William Hill (LON: WMH) has said that it expects profits to be hit by the new lockdown restrictions.
As lockdown eased, the group saw an “encouraging” third quarter and reported a 9% fall in revenue.
The 9% drop in revenue was an improvement to the 32% decrease for the first six months of the year.
Despite footfall increasing and live sport back in action, William Hill said that new restrictions would have a big impact.
“We estimate that, on average, the closure of 100 shops for four weeks would reduce EBITDA [an earnings measure] by circa £2m,” said the group.
Ulrik Bengtsson, the chief executive, commented “We are very pleased with the trading performance of the Group, which has been borne out of the commitment, resilience and hard work of our teams across the business. I could not be prouder of them.
“We have moved the company forward with our relentless focus on our customers, enhancing the competitiveness of our product, and maintaining player safety as one of our highest priorities.
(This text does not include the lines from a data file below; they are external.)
LDA (VWN) gives B1 strontium monoxide (-1.6% uniaxial strain along [111]) a calculated minimum vertical band gap of 3.218 eV. When unstrained SrO (NaCl type, Fm-3m) is measured, the smallest direct gap is 5.79 eV (single crystal, 2 K, direct gap at X point).
LAK gives K2PbSnBi2 (P3m1) a calculated minimum vertical band gap of 0.315 eV.
HSE06 hybrid DFT predicts that magnesium dicarbide (P4$_2$/mnm, #136) has a calculated minimum vertical band gap of 4.024 eV.
r2SCAN meta-GGA predicts that moganite (silicon(IV) oxide) (+3% biaxial strain in the (100) plane, other dimensions held) has a calculated minimum vertical band gap of 6.659 eV. When unstrained SiO2 (P42/mnm) is measured, the optical gap is 8.75 eV (single crystal, 290 K, optical absorption threshold).
HSE06 hybrid DFT gives CsCdBiBr$_6$ (P312, #149) a calculated minimum vertical band gap of 4.474 eV.
PBEsol+D3 gives MgLaAgP$_2$ (P3m1, #156) (on the lattice of MgLaAuP2) a calculated minimum vertical band gap of 1.250 eV.
HSE06 hybrid DFT predicts that Zn2Cd3S2Te3 (Imm2) has a calculated minimum vertical band gap of 1.408 eV.
HSE06 hybrid DFT gives BaCaAgBi (F-43m) a calculated minimum vertical band gap of 0.620 eV.
HSE06 hybrid DFT gives Cd$_3$Zn$_2$Te$_5$ (I$\bar{4}$m2, #119) a calculated minimum vertical band gap of 1.709 eV. Measurements on Zn0.40Cd0.60Te (alloy, F-43m) find a band gap of 1.84 eV (film, 4.5 K, exciton photoluminescence plus binding energy).
GW (G0W0 from r²SCAN) gives barium fluorozirconate (Fm$\bar{3}$m, #225) a calculated minimum vertical band gap of 10.68 eV.
HSE06 hybrid DFT gives In$_2$GaP$_2$As (I$\bar{4}$m2, #119) (+3% biaxial strain in the (001) plane) a calculated minimum vertical band gap of 1.028 eV.
r²SCAN+rVV10 gives Sn$_2$Si$_3$Ge$_5$ (R3m, #160) (remark: doubtful: the gap is so narrow that the bands may be crossed or inverted) a calculated minimum vertical band gap of 0.030 eV.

We have reinvigorated the leadership team and they, in turn, have empowered their teams to deliver on our plans,” he added.
William Hill is currently undergoing a £2.9bn takeover by the US casino company Caesars. Caesars is paying £2.72 per William Hill share in cash.
Tom Reeg, the chief executive of Caesars, said on the deal: “William Hill’s sports betting expertise will complement Caesars’ current offering, enabling the combined group to better serve our customers in the fast-growing US sports betting and online market.”